In real estate investing there are different sectors just like the stock market, and at certain times some are better than others—as I’m sure most of you know. And, everyone is rushing around trying to figure out where the jackpot is.
Ideally, one would like to find property that will increase in value no matter what the trends are in the market. And you can. The good investor will find property in areas that are on the rise that others might have missed—untapped areas. Now, with many home owners foreclosing, it’s good to own apartments, as these former home owners are looking to rent, and rental rates are going up as demand rises.
Quick list of sectors or types of real estate investors:
• College market – apartments for colleges or universities
• Commercial real estate
• Single-family homes
• Mulit-family homes
• Land prospectors
• Large commercial real estate – malls or large business complexes
• Condominiums
• The plexes: Duplexes, Tri-plexes, and Four-plexes
• Apartment buildings
• Vacation homes
• Mansions
• Residential communities
• Local: In state versus out of state
• Pre-foreclosure and foreclosed homes
• Pre-construction
• Restoration – specialized in restoring old homes or property deemed a historical landmark
• Event buying – real estate for an upcoming event like the World Cup or the Olympics
• Residential hotels
• Real Estate Investment Trusts
• Office buildings
All of these sectors or different types of investors have their good points and bad. But these points depend more on the state of the market. The current market encourages you to purchase condos, apartments, or duplexes. As anyone in the stock market will tell you: it pays to have a broad range of stocks and not to have all of your money in one sector—in other words, diversify.
Many of these sectors or investor types also overlap, so they’re not necessarily one or the other, but many times a combination. For instance, an investor might buy a foreclosed home and turn the home into a triplex if the local laws and regulations allow for this.
Also, you may have noticed that these properties are a mix of residential real estate and commercial real estate. Both of these types depend on different variables that affect their market in the future, such as interest rates for the former and job growth for the latter. Use these factors as clues to help you decide where and what you invest in.
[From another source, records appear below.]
Relaxed structures: Mn4Se3Te

A uniaxial stress strained a sheet of Mn4Se3Te along a shortest lattice vector. Positive strain is tensile. The atoms and the rest of the lattice relaxed, so that the only stress is the imposed one.

A sheet of Mn4Se3Te, spin-polarized, relaxed in PBEsol (VASP):
8
Lattice="3.6298 0 0 0 6.998 0 0 0 16.3437" pbc="T T F"
Se 0 1.755 6.514
Se 0 5.243 6.514
Mn 1.815 1.736 8.027
Mn 1.815 5.262 8.027
Mn 0 0 8.073
Mn 0 3.499 8.083
Se 1.815 0 9.589
Te 1.815 3.499 9.84

A sheet of Mn4Se3Te, -0.75% uniaxial strain along a shortest lattice vector, spin-polarized, relaxed in PBEsol (VASP):
8
Lattice="3.6039 0 0 0 7.0437 0 0 0 16.3437" pbc="T T F"
Se 0 1.766 6.513
Se 0 5.277 6.513
Mn 1.802 1.747 8.037
Mn 1.802 5.296 8.037
Mn 0 0 8.064
Mn 0 3.522 8.074
Se 1.802 0 9.591
Te 1.802 3.522 9.841

A sheet of Mn4Se3Te, +0.75% uniaxial strain along a shortest lattice vector, spin-polarized, relaxed in PBEsol (VASP):
8
Lattice="3.6584 0 0 0 6.9523 0 0 0 16.3437" pbc="T T F"
Se 0 1.743 6.516
Se 0 5.209 6.516
Mn 1.829 1.726 8.018
Mn 1.829 5.227 8.018
Mn 0 0 8.083
Mn 0 3.476 8.091
Se 1.829 0 9.588
Te 1.829 3.476 9.838

A sheet of Mn4Se3Te, +1.5% uniaxial strain along a shortest lattice vector, spin-polarized, relaxed in PBEsol (VASP):
8
Lattice="3.6856 0 0 0 6.9114 0 0 0 16.3437" pbc="T T F"
Se 0 1.732 6.518
Se 0 5.179 6.518
Mn 1.843 1.716 8.009
Mn 1.843 5.195 8.009
Mn 0 0 8.092
Mn 0 3.456 8.098
Se 1.843 0 9.585
Te 1.843 3.456 9.837

A sheet of Mn4Se3Te, +1.5% uniaxial strain along a shortest lattice vector, other dimensions held, spin-polarized, relaxed in PBEsol (VASP):
8
Lattice="3.6856 0 0 0 6.996 0 0 0 16.3437" pbc="T T F"
Se 0 1.753 6.528
Se 0 5.243 6.528
Mn 1.843 1.734 8.016
Mn 1.843 5.262 8.016
Mn 0 0 8.087
Mn 0 3.498 8.091
Se 1.843 0 9.578
Te 1.843 3.498 9.826

Relaxed surfaces of ScHf2N3 (P-3m1)

Miller indices refer to the conventional cell with roughly a = 3.2 Å, c = 7.8 Å. A slab's termination, or an adsorbate's site, needn't be the most stable one. Unless it was free, the lattice is the bulk crystal's, which may come from another functional.

A (10-12) slab with F added as an adsorbate (FHf16N24Sc8), relaxed in r2SCAN with the first 24 atoms held:
49
Lattice="6.3843 0 0 0 9.5794 0 0 0 21.7943" pbc="T T F"
N 1.596 1.601 6.224
N 4.788 1.601 6.224
N 1.596 4.74 6.248
N 4.788 4.74 6.248
Sc 0 6.369 6.336
Sc 3.192 6.369 6.336
N 1.596 8.024 6.274
N 4.788 8.024 6.274
Hf 0 0.001 6.366
Hf 3.192 0.001 6.366
Hf 0 3.21 6.375
Hf 3.192 3.21 6.375
N 0 3.19 8.444
N 3.192 3.19 8.444
N 0 6.388 8.443
N 3.192 6.388 8.443
N 0 9.578 8.418
N 3.192 9.578 8.418
Hf 1.596 1.6 8.584
Hf 4.788 1.6 8.584
Sc 1.596 4.817 8.574
Sc 4.788 4.817 8.574
Hf 1.596 7.95 8.583
Hf 4.788 7.95 8.583
Hf 0.017 0.018 10.727
Hf 3.176 0.018 10.728
Sc 3.194 3.174 10.717
Sc 6.382 3.174 10.717
Hf 0.016 6.407 10.713
Hf 3.176 6.406 10.713
N 4.788 1.588 10.848
N 1.596 1.595 10.854
N 1.596 4.806 10.856
N 4.788 4.812 10.859
N 1.596 7.984 10.904
N 4.788 7.987 10.888
Hf 1.596 4.777 12.923
Hf 4.788 4.776 12.918
Hf 4.788 7.996 12.94
Sc 1.596 1.62 12.966
Sc 4.788 1.615 12.958
N 0 3.253 13.037
N 3.191 3.253 13.037
N 3.2 6.378 13.025
N 6.377 6.379 13.026
N 3.203 9.554 12.986
N 6.373 9.553 12.987
Hf 1.596 8.002 13.206
F 1.599 8.004 15.156

A (10-12) slab with F added as an adsorbate (FHf16N24Sc8), relaxed in r2SCAN with the first 24 atoms held:
49
Lattice="6.3843 0 0 0 9.5794 0 0 0 21.7943" pbc="T T F"
N 1.596 1.601 6.224
N 4.788 1.601 6.224
N 1.596 4.74 6.248
N 4.788 4.74 6.248
Sc 0 6.369 6.336
Sc 3.192 6.369 6.336
N 1.596 8.024 6.274
N 4.788 8.024 6.274
Hf 0 0.001 6.366
Hf 3.192 0.001 6.366
Hf 0 3.21 6.375
Hf 3.192 3.21 6.375
N 0 3.19 8.444
N 3.192 3.19 8.444
N 0 6.388 8.443
N 3.192 6.388 8.443
N 0 9.578 8.418
N 3.192 9.578 8.418
Hf 1.596 1.6 8.584
Hf 4.788 1.6 8.584
Sc 1.596 4.817 8.574
Sc 4.788 4.817 8.574
Hf 1.596 7.95 8.583
Hf 4.788 7.95 8.583
Hf 0.013 0.051 10.726
Hf 3.18 0.051 10.726
Sc 0.015 3.159 10.737
Sc 3.177 3.159 10.737
Hf 3.193 6.388 10.707
Hf 6.383 6.388 10.707
N 1.596 1.585 10.854
N 4.788 1.596 10.862
N 1.596 4.804 10.859
N 4.788 4.807 10.854
N 1.596 7.988 10.888
N 4.788 7.985 10.882
Hf 1.596 4.772 12.93
Hf 4.788 4.771 12.923
Hf 1.596 7.995 12.942
Hf 4.788 7.994 12.935
Sc 4.788 1.619 12.98
N 3.207 3.274 13.019
N 6.369 3.274 13.019
N 3.207 9.523 12.985
N 6.369 9.523 12.985
N 0.004 6.386 13.052
N 3.188 6.386 13.052
Sc 1.596 1.611 13.261
F 1.596 1.542 15.153

Relaxed structures: I41/amd TiO2(101) on P-3m1 HfS2(0001)

3 cells of TiO2(101) on 5 of HfS2(0001), with [010] along [11-20]; the film is strained by +2.3% and −4.1% in the plane and +1.3% along its normal. The learned potential PET-MAD placed the film on the substrate, for up to three pairs of terminations. DFT then relaxed up to 6 Å on each side of the interface, with the rest of the substrate held and the rest of the film rigid, and the same atoms of each slab alone.

The strained slab of I41/amd TiO2(101) alone (72 O and 36 Ti atoms), relaxed in r2SCAN+rVV10:
108
Lattice="3.6298 0 0 -1.8149 15.7176 0 0 0 33.6" pbc="T T F"
O 1.77 2.655 6.781
O -0.045 7.894 6.781
O 1.77 13.133 6.781
O -0.045 0.437 7.314
O 1.77 5.676 7.314
O -0.045 10.915 7.314
Ti 1.77 1.028 7.586
Ti -0.045 6.268 7.586
Ti 1.77 11.507 7.586
Ti 1.77 3.804 8.231
Ti -0.045 9.043 8.231
Ti 1.77 14.283 8.231
O -0.045 4.294 8.252
O 1.77 9.533 8.252
O -0.045 14.772 8.252
O 1.77 1.949 9.123
O -0.045 7.188 9.123
O 1.77 12.427 9.123
O 1.77 4.159 10.28
O -0.045 9.398 10.28
O 1.77 14.637 10.28
Ti 1.77 2.418 11.049
Ti -0.045 7.657 11.05
Ti 1.77 12.896 11.05
O -0.045 1.93 11.187
O 1.77 7.169 11.187
O -0.045 12.408 11.188
O 1.77 0.458 11.763
O -0.045 5.697 11.764
O 1.77 10.936 11.764
Ti 3.585 0.011 11.916
Ti 1.77 5.251 11.916
Ti -0.045 10.49 11.916
O 1.77 3.447 12.638
O -0.045 8.686 12.638
O 1.77 13.926 12.638
O -0.043 0.373 13.839
O 1.772 5.613 13.839
O -0.043 10.852 13.839
Ti 1.772 3.809 14.559
Ti -0.043 9.048 14.559
Ti 1.772 14.288 14.559
O -0.045 3.356 14.729
O 1.77 8.595 14.729
O -0.045 13.835 14.729
O 1.771 1.894 15.308
O -0.044 7.133 15.308
O 1.771 12.372 15.308
Ti -0.045 1.443 15.478
Ti 1.77 6.682 15.478
Ti -0.045 11.921 15.478
O 1.77 4.879 16.2
O -0.045 10.118 16.2
O 1.77 15.357 16.2
O -0.043 1.805 17.4
O 1.772 7.044 17.4
O -0.043 12.283 17.4
Ti 3.587 0.001 18.121
Ti 1.772 5.241 18.121
Ti -0.043 10.48 18.121
O -0.045 4.788 18.291
O 1.77 10.027 18.291
O -0.045 15.266 18.291
O 1.771 3.325 18.87
O -0.044 8.564 18.87
O 1.771 13.803 18.87
Ti -0.045 2.874 19.04
Ti 1.77 8.113 19.04
Ti -0.045 13.353 19.04
O -0.045 1.071 19.761
O 1.77 6.31 19.761
O -0.045 11.549 19.761
O -0.043 3.236 20.962
O 1.772 8.475 20.962
O -0.043 13.715 20.962
Ti -0.043 1.433 21.683
Ti 1.772 6.672 21.683
Ti -0.043 11.911 21.683
O 1.77 0.98 21.853
O -0.045 6.219 21.853
O 1.77 11.458 21.853
O 1.771 4.745 22.4
O -0.044 9.984 22.4
O 1.771 15.223 22.4
Ti -0.044 4.269 22.547
Ti 1.771 9.508 22.547
Ti -0.044 14.747 22.547
O -0.046 2.525 23.317
O 1.769 7.765 23.317
O -0.046 13.004 23.317
O -0.043 4.732 24.472
O 1.772 9.971 24.472
O -0.043 15.211 24.472
O 1.77 2.375 25.334
O -0.045 7.614 25.334
O 1.77 12.854 25.334
Ti -0.045 2.88 25.37
Ti 1.77 8.119 25.37
Ti -0.045 13.358 25.37
Ti 1.771 0.422 26.004
Ti -0.044 5.661 26.004
Ti 1.771 10.9 26.004
O -0.044 1.002 26.302
O 1.771 6.242 26.302
O -0.044 11.481 26.302
O -0.046 4.022 26.813
O 1.769 9.261 26.813
O -0.046 14.5 26.813

Relaxed surfaces of CuNbO3 (R-3)

Miller indices refer to the conventional cell with roughly a = 5.2 Å, c = 14.3 Å. A slab's termination, or an adsorbate's site, needn't be the most stable one. Unless it was free, the lattice is the bulk crystal's, which may come from another functional.

A (0001) slab (4 Cu, 4 Nb and 12 O atoms), relaxed in r2SCAN:
20
Lattice="5.259 0 0 -2.6295 4.5544 0 0 0 23.1735" pbc="T T F"
Cu 0.036 0.086 7.868
O 1.963 0.144 8.135
O -0.959 1.727 8.144
O 1.772 2.947 8.145
Nb 0.051 3.129 8.945
Nb 2.673 1.596 9.48
O 3.385 0.023 10.32
O 0.957 1.774 10.32
O -1.548 2.978 10.34
Cu 0.048 0.061 11.035
Cu -0.043 2.977 12.141
O 1.555 0.059 12.847
O 4.305 1.268 12.869
O 1.875 3.016 12.866
Nb 2.587 1.441 13.708
Nb 2.578 4.464 14.237
O 3.487 0.085 15.038
O 0.962 1.309 15.043
O 3.295 2.898 15.055
Cu -0.04 2.945 15.317

Relaxed structures: Bi3SbSe3Te3

Shear strain was applied to Bi3SbSe3Te3 between [11-20] and [1-100]. The strain is the decrease of the right angle between them, in hundredths of a radian. Indices refer to the conventional cell of the ordered crystal (R3m). Only the atoms relaxed in the strained cells.

Bi3SbSe3Te3 (R3m), +1.5% shear strain between [11-20] and [1-100], relaxed in PBE+D3(BJ):
10
Lattice="2.1455 3.6843 0 4.236 0.0318 0 -2.1088 1.2069 -19.4536" pbc="T T T"
Bi 2.151 3.684 -17.646
Te 0.035 2.446 -15.855
Se 2.11 1.239 -13.329
Bi 2.135 3.684 -11.785
Te 4.254 2.477 -9.722
Sb 2.137 1.239 -7.699
Te 2.163 3.684 -5.988
Se 4.24 2.477 -3.481
Bi 2.12 1.238 -1.931
Se 2.146 3.684 -0.106

Bi3SbSe3Te3 (R3m), +3% shear strain between [11-20] and [1-100], relaxed in PBE+D3(BJ):
10
Lattice="2.173 3.7002 0 4.236 0.0635 0 -2.0996 1.191 -19.4536" pbc="T T T"
Bi 2.185 3.701 -17.646
Te 0.07 2.446 -15.856
Se 2.101 1.254 -13.329
Bi 2.151 3.7 -11.785
Te 4.272 2.509 -9.722
Sb 2.156 1.256 -7.7
Te 2.208 3.701 -5.989
Se 4.243 2.509 -3.48
Bi 2.122 1.254 -1.931
Se 2.174 3.7 -0.105

Bi3SbSe3Te3 (R3m), +4.5% shear strain between [11-20] and [1-100], relaxed in PBE+D3(BJ):
10
Lattice="2.2005 3.7161 0 4.236 0.0953 0 -2.0905 1.1752 -19.4536" pbc="T T T"
Bi 2.217 3.718 -17.646
Te 0.104 2.447 -15.856
Se 2.093 1.27 -13.328
Bi 2.169 3.715 -11.785
Te 4.291 2.541 -9.722
Sb 2.177 1.273 -7.701
Te 2.255 3.717 -5.991
Se 4.245 2.54 -3.477
Bi 2.123 1.268 -1.93
Se 2.201 3.716 -0.104

Relaxed structures: W3MoO12

Biaxial strain was applied to W3MoO12 in the (001) plane. Positive strain is tensile. Indices refer to the conventional cell of the ordered crystal (Pmm2). On the tetragonal axes of the simpler crystal in which Mo and W aren't told apart, (001) is of the type {001}. The atoms and the rest of the lattice relaxed, so that the only stress is the imposed one.

W3MoO12 (Pmm2), -0.8% biaxial strain in the (001) plane, relaxed in PBE (VASP):
{"group": "Pmm2", "cell": {"a": 5.305, "b": 10.615, "c": 4.06}, "sites": [["Mo", "1d", 0.5, 0.5, 0.9187], ["O", "1c", 0.5, 0, 0.4935], ["O", "1d", 0.5, 0.5, 0.4967], ["O", "2g", 0, 0.2511, 0.5078], ["O", "4i", 0.2499, 0.1253, 0.0006], ["O", "4i", 0.251, 0.3758, 0.9995], ["W", "1c", 0.5, 0, 0.9266], ["W", "2g", 0, 0.2509, 0.0744]]}

W3MoO12 (Pmm2), -1.6% biaxial strain in the (001) plane, relaxed in PBE (VASP):
{"group": "Pmm2", "cell": {"a": 5.262, "b": 10.529, "c": 4.113}, "sites": [["Mo", "1d", 0.5, 0.5, 0.912], ["O", "1c", 0.5, 0, 0.493], ["O", "1d", 0.5, 0.5, 0.4962], ["O", "2g", 0, 0.2512, 0.5082], ["O", "4i", 0.2499, 0.1254, 0.0005], ["O", "4i", 0.251, 0.3758, 0.9994], ["W", "1c", 0.5, 0, 0.9192], ["W", "2g", 0, 0.251, 0.0818]]}

W3MoO12 (Pmm2), -2.4% biaxial strain in the (001) plane, relaxed in PBE (VASP):
{"group": "Pmm2", "cell": {"a": 5.219, "b": 10.444, "c": 4.183}, "sites": [["Mo", "1d", 0.5, 0.5, 0.9051], ["O", "1c", 0.5, 0, 0.4938], ["O", "1d", 0.5, 0.5, 0.4972], ["O", "2g", 0, 0.2513, 0.5073], ["O", "4i", 0.2499, 0.1254, 0.0004], ["O", "4i", 0.2511, 0.3759, 0.9993], ["W", "1c", 0.5, 0, 0.9114], ["W", "2g", 0, 0.251, 0.0895]]}

W3MoO12 (Pmm2), -2.4% biaxial strain in the (001) plane, other dimensions held, relaxed in PBE (VASP):
{"group": "Pmm2", "cell": {"a": 5.219, "b": 10.444, "c": 4.02}, "sites": [["Mo", "1d", 0.5, 0.5, 0.9094], ["O", "1c", 0.5, 0, 0.4818], ["O", "1d", 0.5, 0.5, 0.4837], ["O", "2g", 0, 0.2514, 0.5199], ["O", "4i", 0.2498, 0.1254, 0.0007], ["O", "4i", 0.2513, 0.376, 0.9995], ["W", "1c", 0.5, 0, 0.9187], ["W", "2g", 0, 0.2512, 0.0829]]}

REMEMBER: Diversify, have a plan, get creative, and stay in the game.
So far, we’ve discussed how beneficial diversification is and why people do it. But there’s another perspective to the matter. Suppose you’re new to real estate investing but don’t want to take a huge risk with just a single piece (or type) of property. Anything could go wrong, such as a market failure in the near future, a natural disaster, or other unforeseen events that could reduce the value of your property, or worse, ruin you.
These are understandable concerns, and people are often very hesitant about placing all their eggs in one basket, especially so early in their investing career. As a result, investors diversify their real estate portfolio, so that all their investments as a collective unit will buffer the failure of one property if that should ever occur. This means that their risk is spread across many sectors, as it were, rather than concentrated into only one.
Only professional investors—or those who know exactly what they’re doing—concentrate their investing efforts into a single type of property. These people have the experience and the know-how to make the right decisions, such as where to invest, what type of property to acquire, whether or not the market is conducive to profits, etc. However, the pros were once amateurs too, so all you need is a lot of practice and experience to become a pro as well, if that’s what you want.